In accordance with this connection, λέγειν means: to pro-duce the unconcealed as such, beings in their unconcealment. Thus, λόγος has the character of δηλοῦν, of revealing, not only in Heraclitus but still in Plato. Aristotle characterizes the λέγειν of λόγος as ἀποφαίνεσθαι, bringing-to-self-showing (see Being and Time, §7 and §44). This characterization of λέγειν as de-concealing and revealing bears witness to the originality of this determination—and it does so all the more strongly because it is precisely in Plato and Aristotle that the decline of the determination of λόγος sets in, the decline that makes logic possible. Since then, which means for two millennia, these relations among λόγος, ἀλήθεια, φύσις, νοεῖν, and ἰδέα have been hidden away and covered up in unintelligibility.
But in the inception, this is what happens: λόγος as the revealing gathering—Being, as this gathering, is fittingness in the sense of φύσις—becomes the necessity of the essence of historical humanity.

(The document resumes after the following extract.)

5.938, 26.877], [1.643, 4.908, 26.895]]}, "structure_relaxed_in_r2scan": {"lattice_angstrom": [[8.029, 0.0, 0.0], [0.0, 11.333, 0.0], [-1.335, 2.6, 46.892]], "species": ["B", "B", "B", "B", "B", "B", "B", "B", "B", "B", "B", "B", "B", "B", "B", "B", "B", "B", "B", "B", "B", "B", "Hf", "Hf", "Hf", "Hf", "Hf", "Hf", "Hf", "Hf", "Hf", "Hf", "Hf", "As", "As", "As", "As", "Ga", "As", "Ga", "Ga", "Ga", "Al", "Al", "Al", "Al", "As", "As", "As", "As", "As", "As", "As", "Ga", "Ga", "As", "Ga", "Ga", "Al", "Al", "Al", "Al", "As", "As", "As", "As", "Ga", "As", "Ga", "As", "Ga", "As", "Ga", "As", "Al", "Al", "Al", "Al", "As", "As", "As", "As", "Ga", "As", "Ga", "As", "Ga", "As", "Ga", "As", "Al", "Al", "Al", "Al", "As", "As", "As", "As", "Ga", "As", "Ga", "As", "Ga", "As", "Ga", "As", "Al", "Al", "Al", "Al", "As", "As", "As", "As", "Ga", "As", "Ga", "As", "Ga", "As", "Ga", "As", "As", "As", "As", "As", "Al", "Al", "Al", "Al", "Ga", "Ga", "Ga", "Ga", "As", "As", "As", "As", "As", "As", "As", "Al", "As", "Al", "Al", "Al", "Ga", "Ga", "Ga", "Ga", "As", "As", "As", "As", "As", "Hf", "Hf", "Hf", "Hf", "Hf", "Hf", "Hf", "Hf", "Hf", "Hf", "Hf", "B", "B", "B", "B", "B", "B", "B", "B", "B", "B", "B", "B", "B", "B", "B", "B", "B", "B", "B", "B", "B", "B", "Hf", "Hf", "Hf", "Hf", "Hf", "Hf", "Hf", "Hf", "Hf", "Hf", "Hf", "B", "B", "B", "B", "B", "B", "B", "B", "B", "B", "B", "B", "B", "B", "B", "B", "B", "B", "B", "B", "B", "B", "Hf", "Hf", "Hf", "Hf", "Hf", "Hf", "Hf", "Hf", "Hf", "Hf", "Hf", "B", "B", "B", "B", "B", "B", "B", "B", "B", "B", "B", "B", "B", "B", "B", "B", "B", "B", "B", "B", "B", "B", "Hf", "Hf", "Hf", "Hf", "Hf", "Hf", "Hf", "Hf", "Hf", "Hf", "Hf"], "cartesian_positions_angstrom": [[2.012, 5.738, -18.262], [7.128, 4.706, -18.226], [2.515, 4.023, -18.239], [5.434, 5.063, -18.235], [4.225, 3.683, -18.234], [0.308, 6.084, -18.236], [1.294, 2.648, -18.2], [7.616, 2.995, -18.199], [3.241, 7.14, -18.224], [4.94, 6.79, -18.21], [7.848, 7.806, -18.199], [4.704, 1.976, -18.188], [3.48, 0.604, -18.175], [6.405, 1.626, -18.19], [3.96, 10.222, -18.178], [0.563, 10.91, -18.177], [6.894, 11.246, -18.17], [1.046, 9.199, -18.19], [2.746, 8.852, -18.192], [1.779, 0.952, -18.167], [5.669, 9.864, -18.175], [6.148, 8.157, -18.182], [3.7, 5.379, -16.602], [0.814, 4.399, -16.561], [1.546, 7.419, -16.566], [5.199, 0.255, -16.501], [6.615, 6.403, -16.512], [2.998, 2.358, -16.444], [7.391, 9.494, -16.443], [5.921, 3.373, -16.46], [2.263, 10.59, -16.428], [4.441, 8.527, -16.419], [8.093, 1.291, -16.416], [2.112, 5.625, -14.488], [2.004, 8.791, -14.468], [6.228, 7.9, -14.403], [6.048, 1.666, -14.306], [4.454, 4.387, -14.281], [1.936, 1.422, -14.196], [7.45, 5.07, -14.244], [3.943, 10.936, -14.153], [-0.013, 11.015, -14.146], [6.072, 8.604, -12.073], [1.915, 2.752, -12.089], [2.026, 8.739, -12.023], [6.013, 2.606, -11.976], [7.899, 4.142, -12.024], [4.025, 3.985, -11.939], [-0.017, 10.059, -11.895], [4.089, 10.018, -11.902], [1.991, 7.072, -10.184], [6.011, 7.086, -10.128], [1.984, 1.445, -10.0], [4.011, 5.659, -10.118], [7.998, 5.653, -10.087], [6.039, 1.38, -9.9], [4.008, 11.393, -9.914], [0.011, 11.362, -9.869], [2.007, 8.435, -8.08], [6.006, 8.468, -8.06], [2.009, 2.869, -8.017], [6.018, 2.891, -7.997], [4.008, 4.293, -8.052], [0.005, 4.283, -8.038], [3.993, 9.877, -8.006], [0.006, 9.847, -7.981], [8.029, 0.0, -6.022], [6.022, 7.089, -6.022], [8.029, 5.667, -6.022], [6.022, 1.422, -6.022], [4.015, 0.0, -6.022], [2.007, 7.089, -6.022], [4.015, 5.667, -6.022], [2.007, 1.422, -6.022], [6.022, 8.5, -4.015], [6.022, 2.833, -4.015], [2.007, 8.5, -4.015], [2.007, 2.833, -4.015], [8.029, 9.911, -4.015], [8.029, 4.245, -4.015], [4.015, 9.911, -4.015], [4.015, 4.245, -4.015], [8.029, 0.0, -2.007], [6.022, 7.089, -2.007], [8.029, 5.667, -2.007], [6.022, 1.422, -2.007], [4.015, 0.0, -2.007], [2.007, 7.089, -2.007], [4.015, 5.667, -2.007], [2.007, 1.422, -2.007], [6.022, 8.5, 0.0], [6.022, 2.833, 0.0], [2.007, 8.5, 0.0], [2.007, 2.833, 0.0], [8.029, 9.911, 0.0], [8.029, 4.245, 0.0], [4.015, 9.911, 0.0], [4.015, 4.245, 0.0], [8.029, 0.0, 2.007], [6.022, 7.089, 2.007], [8.029, 5.667, 2.007], [6.022, 1.422, 2.007], [4.015, 0.0, 2.007], [2.007, 7.089, 2.007], [4.015, 5.667, 2.007], [2.007, 1.422, 2.007], [6.022, 8.5, 4.015], [6.022, 2.833, 4.015], [2.007, 8.5, 4.015], [2.007, 2.833, 4.015], [8.029, 9.911, 4.015], [8.029, 4.245, 4.015], [4.015, 9.911, 4.015], [4.015, 4.245, 4.015], [8.029, 0.0, 6.022], [6.022, 7.089, 6.022], [8.029, 5.667, 6.022], [6.022, 1.422, 6.022], [4.015, 0.0, 6.022], [2.007, 7.089, 6.022], [4.015, 5.667, 6.022], [2.007, 1.422, 6.022], [8.019, 9.88, 7.987], [4.004, 9.897, 7.999], [0.0, 4.253, 8.024], [3.979, 4.254, 8.027], [6.004, 2.858, 8.03], [6.01, 8.487, 8.037], [1.986, 2.815, 8.048], [2.002, 8.484, 8.06], [3.989, 11.327, 9.974], [7.951, 11.284, 9.968], [3.958, 5.739, 9.99], [0.051, 5.712, 9.998], [5.991, 1.396, 10.011], [1.942, 1.35, 10.044], [6.019, 7.045, 10.029], [1.988, 7.197, 10.166], [4.007, 4.169, 11.851], [4.023, 9.888, 11.933], [0.029, 4.236, 11.939], [6.064, 2.868, 11.955], [7.845, 9.91, 11.978], [2.028, 2.767, 12.041], [5.925, 8.402, 12.054], [1.924, 8.605, 12.327], [4.306, 11.01, 14.101], [3.821, 4.798, 14.147], [7.762, 5.216, 14.149], [7.423, 10.956, 14.185], [1.905, 6.63, 14.196], [5.759, 7.205, 14.254], [2.55, 1.847, 14.29], [6.332, 2.263, 14.332], [1.857, 9.742, 14.565], [4.598, 5.965, 16.441], [5.341, 9.043, 16.389], [0.896, 1.824, 16.403], [3.882, 2.885, 16.378], [7.518, 6.972, 16.392], [1.67, 4.943, 16.38], [6.039, 0.729, 16.42], [6.783, 3.871, 16.458], [3.102, 11.115, 16.484], [2.391, 8.017, 16.517], [0.193, 10.061, 16.564], [2.15, 3.198, 18.114], [5.812, 7.325, 18.138], [6.297, 5.613, 18.138], [2.63, 1.501, 18.147], [5.072, 4.229, 18.136], [3.368, 4.565, 18.134], [7.246, 2.166, 18.144], [2.887, 6.275, 18.149], [0.45, 3.548, 18.132], [5.551, 2.512, 18.145], [1.186, 6.624, 18.155], [4.332, 1.145, 18.14], [3.619, 9.386, 18.161], [4.112, 7.671, 18.153], [8.002, 5.26, 18.138], [7.007, 8.682, 18.162], [1.407, 11.454, 18.166], [4.815, 10.757, 18.159], [7.728, 0.462, 18.172], [0.689, 8.335, 18.177], [6.507, 10.403, 18.178], [1.916, 9.732, 18.196], [5.312, 9.033, 19.914], [2.395, 8.004, 19.912], [7.501, 6.971, 19.906], [6.033, 0.798, 19.91], [3.119, 11.106, 19.912], [0.196, 10.069, 19.919], [6.772, 3.884, 19.899], [3.849, 2.859, 19.895], [0.929, 1.833, 19.902], [4.588, 5.946, 19.9], [1.666, 4.917, 19.902], [5.797, 7.316, 21.658], [2.877, 6.285, 21.658], [7.987, 5.257, 21.655], [6.524, 10.411, 21.663], [3.606, 9.38, 21.664], [0.687, 8.348, 21.665], [7.255, 2.168, 21.657], [4.334, 1.138, 21.663], [1.414, 11.442, 21.663], [5.067, 4.226, 21.658], [2.146, 3.196, 21.656], [4.095, 7.665, 21.664], [1.176, 6.634, 21.66], [6.284, 5.604, 21.659], [4.822, 10.76, 21.664], [1.904, 9.728, 21.666], [7.014, 8.696, 21.664], [5.553, 2.516, 21.659], [2.632, 1.486, 21.663], [7.741, 0.457, 21.664], [3.364, 4.574, 21.658], [0.443, 3.545, 21.658], [5.308, 9.038, 23.416], [2.39, 8.006, 23.418], [7.497, 6.974, 23.417], [6.039, 0.797, 23.422], [3.12, 11.102, 23.423], [0.199, 10.069, 23.418], [6.77, 3.884, 23.417], [3.849, 2.858, 23.419], [0.929, 1.828, 23.424], [4.58, 5.944, 23.418], [1.662, 4.915, 23.417], [5.795, 7.317, 25.172],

From here one need take only a single step to grasp how λόγος, so understood, determines the essence of language [131|180] and how λόγος becomes the name for discourse. Being-human, according to its historical, history-opening essence, is λόγος, the gathering and apprehending of the Being of beings: the happening of what is most uncanny, in which, through doing violence, the overwhelming comes to appearance and is brought to stand. But we heard in the choral ode from Sophocles’ Antigone that together with the breakaway into Being language happens—finding one’s way into the word.
In the question of the essence of language, the question of the origin of language surfaces again and again. One looks for an answer in the most peculiar ways. And here we have the first, decisive answer to the question of the origin of language: this origin remains a mystery—not because people up to now were not clever enough, but because all cleverness and all sharp wit have mishandled the question before they even get started with it.